Using satellite‐derived optical thickness to assess the influence of clouds on terrestrial carbon uptake

Clouds scatter direct solar radiation, generating diffuse radiation and altering the ratio of direct to diffuse light. If diffuse light increases plant canopy CO 2 uptake, clouds may indirectly influence climate by altering the terrestrial carbon cycle. However, past research primarily uses proxies or qualitative categories of clouds to connect the effect of diffuse light on CO 2 uptake to sky conditions. We mechanistically link and quantify effects of cloud optical thickness ( τ c ) to surface light and plant canopy CO 2 uptake by comparing satellite retrievals of τ c to ground‐based measurements of diffuse and total photosynthetically active radiation (PAR; 400–700 nm) and gross primary production (GPP) in forests and croplands. Overall, total PAR decreased with τ c , while diffuse PAR increased until an average τ c of 6.8 and decreased with larger τ c . When diffuse PAR increased with τ c , 7–24% of variation in diffuse PAR was explained by τ c . Light‐use efficiency (LUE) in this range increased 0.001–0.002 per unit increase in τ c . Although τ c explained 10–20% of the variation in LUE, there was no significant relationship between τ c and GPP ( p  > 0.05) when diffuse PAR increased.

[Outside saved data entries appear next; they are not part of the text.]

Formula	Case	Method	Remark	Result
amorphous InGaZnO4	Ga atom (bonded to 5 O; 3.52 Å from the defect) at interstitial H (charge -1; as a hydroxyl; nearest metals Zn at 2.6 Å, Zn at 2.7 Å, In at 2.7 Å, In at 2.9 Å and Zn at 3.4 Å)	LAK on r²SCAN geometries	such values missed their lab check; a learned potential made the glass; it may ionize in a larger cell; metals trap two of the electrons, and in HSE06 such forms are almost never as stable as charge +1	⁷¹Ga quadrupole coupling C_Q (eQV_zz/h) 16.7 MHz
amorphous In-Ga-Zn oxide (In:Ga:Zn = 1:3:2)	Ga atom (bonded to 5 O at 1.84 to 1.99 Å), defect-free, quenched sample 3	HSE06 on r²SCAN geometries	such values missed their lab check; a learned potential made the glass; the sign means little, as η is near 1	⁷¹Ga quadrupole coupling C_Q (eQV_zz/h) -7.2 MHz
amorphous Ga2O3	Ga atom (bonded to 4 O; to 5 O without the defect; 2.12 Å from the defect) at an O vacancy (charge 0; the missing O was bonded to 4 Ga; nearest metals Ga at 1.4 Å, Ga at 2.0 Å, Ga at 2.1 Å, Ga at 2.2 Å and Ga at 3.4 Å)	r²SCAN	such values missed their lab check; a learned potential made the glass	⁷¹Ga quadrupole coupling C_Q (eQV_zz/h) -17.6 MHz; η (EFG) 0.66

DFT results

Crystal & Case & Method & Remark & ¹⁷O NMR quadrupolar coupling parameter C_Q [MHz] & Quadrupole asymmetry parameter η \\
\hline
a-InGaZnO4 at a low density of 5.24 g/cm³ & O atom (bonded to 1 In and 2 Zn; 3.56 Å from the defect) at interstitial H (charge -1; as a hydroxyl; nearest metals Ga at 2.5 Å, Ga at 2.7 Å, In at 2.7 Å, Ga at 3.3 Å and Zn at 3.3 Å) & DFT-r2SCAN & such values missed their lab check; a learned potential made the glass; metals trap two of the electrons, and in HSE06 such forms are almost never as stable as charge +1; includes a lasting rearrangement of the glass & 3.86 & 0.84 \\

Calculations on K2La2V3O10 (I4/mmm) with CHGNet 0.3.0 (machine-learned potential) (remark: without LO-TO splitting) yield a highest phonon wavenumber at q = 0 (without LO–TO splitting) of 812 cm⁻¹.
Calculations on ordered Ge0.5Si0.5C (P-4m2) with PBE (remark: without LO-TO splitting) yield a highest phonon wavenumber at q = 0 (without LO–TO splitting) of 762 cm⁻¹.
With LDA, we obtain for TaNbBi2 (Imm2) a compression modulus of 131 GPa.
Calculations on Sc2AlN3 (P-3m1) (P-3m1 order with 33% unlike pairs) with MACE-MPA-0 (machine-learned potential) yield an atomic volume of 10.5 Å³/atom.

With harmonic transition-state theory on r2SCAN+rVV10//rev-vdW-DF2, we obtain for the surface reaction between RuCl4* and Si(CH3)3* giving RuCl3* and SiCl(CH3)3* on ruthenium (0001) (remark: the same calculation in rev-vdW-DF2 missed its lab check on barriers; close to its periodic image, so may depend on the cell's size; the barrier may be too low, as DFT didn't follow the whole path; only an estimate, as no saddle converged) a log₁₀(k1/s⁻¹), forward step, per site with θ = 1 for each adsorbed reactant, T = 200 °C of -14.5, a log₁₀(k1/s⁻¹), forward step, per site with θ = 1 for each adsorbed reactant, T = 300 °C of -9.2, a log₁₀(k1/s⁻¹), forward step, per site with θ = 1 for each adsorbed reactant, T = 400 °C of -5.4 and a log10 kb (s⁻¹ per site, unit coverages) at 300 °C of 1.7.

With binary-encounter-Bethe (BEB) theory on Hartree-Fock orbitals with an ωB97M-V threshold, we obtain for gaseous Si(O)H (name: hydridooxosilicon) (remark: not checked against measurements) an electron collisional ionisation rate coefficient in a Maxwellian plasma with kT_e = 2 eV of 1.2e-16 m³/s, an electron collisional ionisation rate coefficient in a Maxwellian plasma with kT_e = 3 eV of 9.7e-16 m³/s, an electron collisional ionisation rate coefficient in a Maxwellian plasma with kT_e = 5 eV of 6.5e-15 m³/s and an electron collisional ionisation rate coefficient in a Maxwellian plasma with kT_e = 10 eV of 3.4e-14 m³/s.

Calculations on Si-doped 180° (100) domain wall (Si on the Zr site) in the polar orthorhombic Pca2_1 phase of ZrO2 (with the tetragonal pattern reversed and the polar layers in register, charge 0, defect at (0, 0, 0) of the non-polar parent's cell, one defect per 51 Å² of wall) with PBEsol on r2SCAN+rVV10 geometries (remark: not checked against measurements; the defect partly reverses its neighbours; the two domains differ here, though by symmetry they shouldn't) yield an abs(ΔE) between the two domains of 0.026 eV.

Calculations on one CH4 molecule in borophosphosilicate glass with three B and two P to 14 Si (modelled as Si28B6P4O75) (at one cell's bottleneck, in a ring of 4 Si, 1 B, 2 P and 7 O atoms, centred 1.94 Å from the nearest atom of the undisturbed glass, closest contact H to O 2.14 Å) with r2SCAN+rVV10 (remark: not checked against measurements; the glass is a bond-switching model) yield an activation energy for permeation, from the gas phase to the top of the easiest path through the glass of 2.03 eV, a diffusion barrier (highest point on the lowest-barrier path through the glass, relative to the lowest-energy site) of 2.32 eV and a zero-point energy correction to the permeation barrier of 0.18 eV.

With r2SCAN + T-matrix and Boltzmann transport, we obtain for interstitial Al in diamond-cubic Ge in Fd-3m (charge +1, no free-carrier scattering, 1e20 defects/cm³) (remark: this method missed its lab check on dopants that give free carriers) a reduction in lattice thermal conductivity at 300 K of 34 % and an increase in thermal resistivity at 300 K of 8.4 m K/kW.

With transition-state theory on rev-vdW-DF2//r2SCAN+rVV10, we obtain for the reaction Ru(C6H6)(chd) → Ru(C6H6)* + chd (Ru(C6H6)(chd) = (benzene)(1,3-cyclohexadiene)ruthenium) on AlN(0001) with three NH2 and one NH3 per four surface Al atoms (1.00 nm² supercell, gas pressure 10 Pa) (remark: this method missed its lab check on sticking probabilities; a lower path may exist; a spin crossing wasn't calculated; the path was followed in a higher electronic state; the polar slab has an unscreened field) a log10 of net reaction events per site per second at 150 °C, disregarding competing reactions of -26.7, a log10 of net reaction events per site per second at 250 °C, disregarding competing reactions of -21.4, a log10 of net reaction events per site per second at 350 °C, disregarding competing reactions of -17.7 and a log10 of net reaction events per site per second at 450 °C, disregarding competing reactions of -15.1.

Calculations on an O atom (bonded to 1 In, 1 Ga and 1 Zn at 1.80 to 2.10 Å) in amorphous In-Ga-Zn oxide (In:Ga:Zn = 2:3:1) (defect-free, quenched sample 1) with r²SCAN (remark: such values missed their lab check; a learned potential made the glass) yield an oxygen-17 quadrupolar coupling C_Q of 5.14 MHz and an asymmetry parameter of the nuclear quadrupole interaction of 0.68.

With PBEsol, we obtain for NiAs-type RhBi (r2SCAN-relaxed structure) (remark: the lattice has imaginary phonons at 295 K in one or more functionals) a resistivity–mean free path product for transport along a, constant-λ approximation of 8.41 ×10⁻¹⁶ Ω m², a ρλ along the c axis at constant λ of 11.1 ×10⁻¹⁶ Ω m² and a resistivity-mean free path product ρλ in the constant-λ approximation (from the orientationally averaged conductivity) of 9.14 ×10⁻¹⁶ Ω m².

Calculations on Ru(acac)2 adsorbed on Al-terminated RuAl(100) (acac: acetylacetonate) with rev-vdW-DF2 yield a smallest bond length between Ru of the adsorbate and Al of the surface of 2.38 Å, a smallest bond length between O of the adsorbate and Al of the surface of 1.79 Å, a longest intra-adsorbate Ru-C bond length of 2.27 Å, a max. C-C bond length (adsorbate) of 1.51 Å and a longest intra-adsorbate C-O bond length of 1.36 Å.

Calculations on H_{P} in zinc-blende indium phosphide in F-43m (q = +2, H relaxed off-site, no electron–phonon scattering, defect density 1e20 cm⁻³) with HSE06 (partly with r2SCAN force constants) + T-matrix and Boltzmann transport (remark: the same calculation in r2SCAN missed its lab check on dopants that give free carriers; the defect's scattering is probably a little low) yield an average phonon-defect scattering rate at 0.5 THz of 0.29 ns⁻¹, an average phonon-defect scattering rate at 1 THz of 9.4 ns⁻¹, an average phonon-defect scattering rate at 1.5 THz of 89 ns⁻¹, an average phonon-defect scattering rate at 2 THz of 76 ns⁻¹ and an average phonon-defect scattering rate at 3 THz of 77 ns⁻¹.

Calculations on the gas-phase dissociative electron attachment e⁻ + As(NMe2)3 → As(NMe2)2⁻ + NMe2 with PBE0-D3(BJ)//ωB97X-D3(BJ) (remark: not checked against measurements) yield a 0 K thermochemical limit for the reaction of 1.53 eV.

Calculations on the AlH + I⁺ + 2e⁻ channel in the electron ionization of gas-phase AlHI with CCSD(T)//ωB97X-D3(BJ) (remark: not checked against measurements) yield a 0 K thermochemical limit for the reaction of 12.37 eV.

With r2SCAN-D4/SMD//B3LYP-D4, we obtain for the aqueous cleavage of the Si-Si bond of Si(SiH3)(OH)2-SiH3 (a cluster model of silicon) by water (helped by H3PO4) (3 further explicit waters, etchant at 1 mol/L, direct path with no adduct) (remark: this method missed its lab check) an overall free-energy barrier ΔG‡ (25 °C, largest climb from the reactants or any earlier minimum) of 87.4 kJ mol⁻¹ and a log10 of the reaction rate per bond in 1/s from the Eyring equation at 25 °C with 1 M etchant of -2.5.

Calculations on a C atom (in C6H15HfO3; bonded to 3 H and C; one of 4 alike) of the adsorbed product of the step O-Hf(OiPr)3* + H2O → O-Hf(OH)(OiPr)2* + iPrOH (earlier: Hf(OiPr)4 monomer binds at O-H and loses OiPr as iPrOH) on OH-terminated α-cristobalite SiO2(101) bearing 4.9 single Si–OH groups per square nanometer (adsorbed at a surface density of 0.61 × 10¹⁴ per cm²) with PBEsol ΔSCF on r2SCAN+rVV10 geometries (remark: not checked against measurements; the product may have lower forms) yield a core-level C 1s binding-energy shift (relative to C bonded to 3 H and C in gaseous Hf(OiPr)4) of -0.17 eV.

With r2SCAN-D4//ωB97X-D3(BJ), we obtain for gaseous AlMe2(O2CH) (name: (formato)dimethylaluminium) (remark: not checked against measurements; the ion is at best metastable) an electron affinity (adiabatic) of -0.03 eV and a vertical detachment energy of the anion of 1.35 eV.

With HSE06, we obtain for Zn_{i} in B-niobium(V) oxide in C2/c (remark: a lower state may be missing; this method missed its lab check on levels) a ZPL for capture of a valence-band hole (initial charge state +1) of 3.81 eV, a relaxation energy for hole capture in charge state +1 of 0.74 eV, an average vibrational quantum for hole capture by a center of charge +1 of 89 meV, a Huang–Rhys factor S (lower bound, hole capture, q = +1) of 8.3, a classical barrier for nonradiative hole capture in charge state +1 of 3.21 eV and a PL peak position for radiative hole capture by the +1 charge state of 3.08 eV.

Calculations on the gas-phase dissociative ionization e⁻ + RhMe → Rh⁺ + CH3 + 2 e⁻ with PBE0-D3(BJ)//ωB97X-D3(BJ) (remark: not checked against measurements; a ground state's spin is unsure; an atom's spin-orbit lowering may be too small) yield a 0 K thermochemical limit for the reaction of 9.86 eV.

Calculations on Ta_{Hf} in o-hafnia in Pca21 (total spin moment of 1 μB in the -2 charge state and 0 μB in the -3 charge state, with a metastable structure in the -3 charge state) with HSE06 + one-dimensional multiphonon theory (remark: one charge is never the lowest (negative U); such values missed their lab check badly, and real capture can be far faster) yield an electron capture cross section by direct multiphonon emission at 300 K for the defect in charge state -2 of 1.2e-18 cm², an electron capture cross section by direct multiphonon emission at 150 K for the defect in charge state -2 of 6.2e-20 cm², an electron capture cross section by direct multiphonon emission at 450 K for the defect in charge state -2 of 4.9e-18 cm², a direct multiphonon electron capture coefficient at 300 K for the defect in charge state -2 of 9.8e-12 cm³/s and an Ea of the electron capture cross section around 300 K, defect initially in charge state -2 of 0.10 eV.

Calculations on an In atom (bonded to 5 O; 3.23 Å from the defect) at interstitial H (charge +1; as a hydroxyl; nearest metals Ga at 2.3 Å, In at 2.8 Å, In at 2.9 Å, In at 3.2 Å and In at 3.3 Å) in reduced-density amorphous InGaZnO4 (ρ = 5.53 g cm⁻³) with LAK on r2SCAN geometries (remark: such values missed their lab check, which had only other elements; a learned potential made the glass; the sign means little, as η is near 1) yield a ¹¹⁵In nuclear quadrupole coupling constant (C_Q) of 165 MHz.

With transition-state theory on HSE06-D3(BJ)//r2SCAN+rVV10, we obtain for the reaction N-H* + HfCl4 → N-HfCl3* + HCl at a full inhibitor layer of pivalic acid (bound by tBuCOOH + NH2* → C5H9O2* + NH3; 3.4 per nm²) on amorphous Si3N4 with 4.3 NH2 and 4.3 NH per nm² (1.16 nm² cell, gas at 10 Pa) (remark: not checked against measurements; from a constrained structure, not a true saddle; its edge-sharing tetrahedra may be unusually reactive; one patch of a glass that a learned potential made; the final products' energy is unknown; the slab has a lower form; with estimated vibrations) a log10 of net reaction events per site per second at 150 °C, disregarding competing reactions of -38.0, a log10 of net reaction events per site per second at 250 °C, disregarding competing reactions of -31.1 and a log10 of net reaction events per site per second at 350 °C, disregarding competing reactions of -26.3.

With a collision-limit estimate on ωB97M(2)//PBE0-D3(BJ), we obtain for the gas-phase reaction ScCl3(NMe3) → ScCl3 + NMe3 (remark: not checked against measurements) a log10 of an upper bound on the high-pressure rate constant in s⁻¹ at 200 °C of -1.8, a log10 of an upper bound on the high-pressure rate constant in s⁻¹ at 300 °C of 1.7 and a log10 of an upper bound on the high-pressure rate constant in s⁻¹ at 400 °C of 4.2.

With r2SCAN+rVV10 with HSE06 band edges, we obtain for Cl_{Se} in 2H-molybdenum diselenide in P63/mmc (remark: not converged with the cell's size; a charge may not be stable; this method missed its lab check) a (0/-1) defect level above the top of the valence band of 1.34 eV and a (0/-1) defect level below the bottom of the conduction band of 0.05 eV.

With transition-state theory on PBE0-D3(BJ)//ωB97M-V, we obtain for the gas-phase reaction Mo(O)Et4 → Mo(O)HEt3 + C2H4 (remark: not checked against measurements) a base-10 logarithm of the high-pressure limiting rate constant (in s⁻¹) at 200 °C of 1.2, a base-10 logarithm of the high-pressure limiting rate constant (in s⁻¹) at 300 °C of 3.2 and a base-10 logarithm of the high-pressure limiting rate constant (in s⁻¹) at 400 °C of 4.6.

With r²SCAN, we obtain for a Zn atom (bonded to 4 O; 2.43 Å from the defect) at an O vacancy (charge +2; the missing O was bonded to 1 In and 3 Zn; nearest metals Zn at 2.1 Å, In at 2.2 Å, Zn at 2.3 Å, Zn at 2.4 Å and In at 3.4 Å) in In-Zn-O in the amorphous phase (In:Zn at. ratio 1:3) (remark: such values missed their lab check; a learned potential made the glass; includes a lasting rearrangement of the glass) a QCC C_Q for Zn-67 of 32.7 MHz and an asymmetry parameter of the nuclear quadrupole interaction of 0.53.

We conclude that diffuse PAR increases under a narrow range of optically thin clouds and the dominant effect of clouds is to reduce total plant‐available PAR. This decrease in total PAR offsets the increase in LUE under increasing diffuse PAR, providing evidence that changes within this range of low cloud optical thickness are unlikely to alter the magnitude of terrestrial CO 2 fluxes.